Can I appeal a federal conviction?
Yes. You can challenge a federal conviction or sentence on direct appeal in the U.S. court of appeals and, in defined circumstances, through post-conviction motions such as a motion under 28 U.S.C. Section 2255. Strict deadlines apply to both.
Do you handle federal cases outside South Carolina?
Yes. Our federal criminal defense practice represents clients in federal courts nationwide. Elizabeth Franklin-Best is admitted to all U.S. Circuit Courts of Appeals and the U.S. Supreme Court, and appears in U.S. District Courts across the country through pro hac vice admission.
How much does an initial consultation cost?
Our initial consultation is paid: one hour with our team to review your situation in confidence and explain how a defense would take shape. You can schedule it through our booking page.
What recent Supreme Court decisions affect federal criminal cases?
Several. Between 2023 and 2025 the Court narrowed wire fraud (Ciminelli), aggravated identity theft (Dubin), federal-program bribery (Snyder), obstruction (Fischer), and bank-related false statements (Thompson), while approving fraudulent-inducement fraud theories (Kousisis) and requiring a jury finding for the Armed Career Criminal Act’s separate-occasions element (Erlinger). Whether any of these helps depends on the charge — reviewing them is a routine part of how we evaluate a case.

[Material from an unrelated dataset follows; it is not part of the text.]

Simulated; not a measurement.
{"formula": "Bi2I4O13", "space_group": "P2_12_12_1", "property": "the gap and the moments in HISS, a hybrid with two range separations", "method": {"name": "a middle-range hybrid, starting from the crystal as relaxed in r²SCAN", "program": "dft", "run_in": "HISS", "in_general": "HISS has exact exchange only at middle range (Lucero et al., 2012). Spin–orbit coupling and zero-point motion are left out. Allowing for those, in our tests it usually beat HSE06 in main-group semiconductors above 1.5 eV (tetrahedral ones mostly within 0.3), copper and silver halides, and wide-gap ionic crystals, though there it stays too narrow. Narrower gaps were too wide, and transition-metal oxides' by up to 3 eV. The DFT code gives the levels and the moments, and our own scripts find the band edges among them.", "caveats": ["Spin–orbit coupling, which is left out, may narrow this gap. In our tests on 266 insulators with bismuth, pooled over methods from PBE and r²SCAN to hybrids and G₀W₀, it took 0.45 eV off the gap in the median, and up to 1.7.", "The authors of HISS fitted its three parameters partly to the band gaps of a small set of solids, and this crystal may have been among them."]}, "notes": ["The DFT code calculated the crystal as relaxed in r²SCAN, with no atom moved, in HISS, which has exact exchange only at middle range, on PBE: at most 36%, where two electrons are 0.8 Å apart, and none where they meet or are far apart."], "structure": {"cell": {"a": 5.763, "b": 12.386, "c": 16.952}, "sites": [["Bi", "4a", 0.2115, 0.1535, 0.174], ["Bi", "4a", 0.2317, 0.5127, 0.2031], ["I", "4a", 0.0607, 0.1409, 0.9694], ["I", "4a", 0.1172, 0.5485, 0.9272], ["I", "4a", 0.1839, 0.8286, 0.2368], ["I", "4a", 0.2377, 0.8334, 0.9099], ["O", "4a", 0.0257, 0.0695, 0.3968], ["O", "4a", 0.0384, 0.5076, 0.5588], ["O", "4a", 0.0408, 0.6324, 0.4263], ["O", "4a", 0.0619, 0.1673, 0.5574], ["O", "4a", 0.0787, 0.5358, 0.8203], ["O", "4a", 0.094, 0.9446, 0.5509], ["O", "4a", 0.087, 0.3307, 0.2028], ["O", "4a", 0.0902, 0.8465, 0.8145], ["O", "4a", 0.1012, 0.2897, 0.39], ["O", "4a", 0.0908, 0.9829, 0.2239], ["O", "4a", 0.1068, 0.1528, 0.8147], ["O", "4a", 0.1322, 0.6671, 0.2633], ["O", "4a", 0.1923, 0.717, 0.5606]], "relaxed_in": "r²SCAN", "starting_structure": "a measured one from the Crystallography Open Database"}, "values": {"band_gap_by_HISS_in_eV": 5.07, "excess_of_the_least_direct_gap_over_the_band_gap_by_HISS_in_eV": 0.01}, "notes_on_the_results": {"notes": ["Band gap (HISS): 5.07 eV, indirect, from the zone-boundary point k = (0.5, 0, 0.5) to Γ. The least direct gap is 5.08 eV, at Γ. Spin–orbit coupling, which is left out, may narrow this gap. In our tests on 266 insulators with bismuth, pooled over methods from PBE and r²SCAN to hybrids and G₀W₀, it took 0.45 eV off the gap in the median, and up to 1.7. r²SCAN's own gap is 3.62 eV, and direct. Here k is in the reciprocal axes of the conventional cell."]}, "run_times": {"this_calculation": ["HISS single point with band energies (76 atoms, 4 k-points, bands at 7 k-points): 18 min on 32 vCPUs (Intel Xeon)."]}}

Can a federal sentence be reduced after it is imposed?
Sometimes. The main routes are retroactive Guidelines amendments under 18 U.S.C. 3582(c)(2) — including the 2023 criminal-history amendment — compassionate release under 3582(c)(1)(A), Rule 35 motions, and a successful appeal or 2255 proceeding. Eligibility is case-specific and deadline-sensitive, so the analysis should happen promptly.
How long do I have to appeal a federal conviction?
Generally fourteen days from the entry of judgment under Federal Rule of Appellate Procedure 4(b). The window is short and strictly enforced in practice, so appellate counsel should be involved before sentencing whenever possible.